The Sixth Circuit has recently handed down two opinions on attorney-client privilege and attorney work product privilege. These opinions are of special interest to product liability practitioners, experts who testify in product liability matters, and anyone else involved in matters where discovery of documents might be crucial.

In Regional Airport Authority of Louisville and Jefferson County v. LFG, LLC, et al., No. 05-5754 (6th Cir., Aug. 17, 2006), the Sixth Circuit held that because communications from the appellant's attorneys did not constitute legal advice, there was no attorney-client privilege. The opinion also held that any attorney work product communicated to testifying experts must be provided to the opposing side ' Rule of Federal Civil Procedure 26(a)(2)(B) creates a 'bright line' requiring all documents relied on by expert witnesses be disclosed to the opposing side.

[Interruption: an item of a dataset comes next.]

CaTaN2 (R-3m, #166) by DFT-r2SCAN → photon-energy span of the optically clear window above the lowest-lying plasmon mode 0.00 eV, width of the photon-energy range with indefinite permittivity 0.47 eV, CIE 1976 a,b chroma 2, L* colour parameter 57, CIELAB a* 2, b* 0.00
Hf2TaN4 (I4/mmm) by DFT-r2SCAN → photon-energy span of the optically clear window above the lowest-lying plasmon mode 0.00 eV, width of the photon-energy range with indefinite permittivity 0.00 eV, CIE 1976 a,b chroma 8, L* colour parameter 61, CIELAB a* -6, b* -5
LiRu2As (Fm-3m, #225) by DFT-r2SCAN → photon-energy span of the optically clear window above the lowest-lying plasmon mode 0.00 eV, width of the photon-energy range with indefinite permittivity 0.00 eV, CIE 1976 a,b chroma 19, L* colour parameter 66, CIELAB a* -4, b* -18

In U.S. v. Patrick J. Roxworthy, in the capacity of Vice President, Tax, Yum! Brands, Inc., No. 05-5776 (6th Cir., Aug. 10, 2006), the Sixth Circuit found that documents sought from Yum! Brands (Yum!) by the IRS were privileged because they were created in anticipation of litigation. The test as to whether documents were created in anticipation of litigation is: 1) whether the documents in question were created because of a party's subjective anticipation of litigation, and 2) whether that subjective anticipation of litigation was objectively reasonable.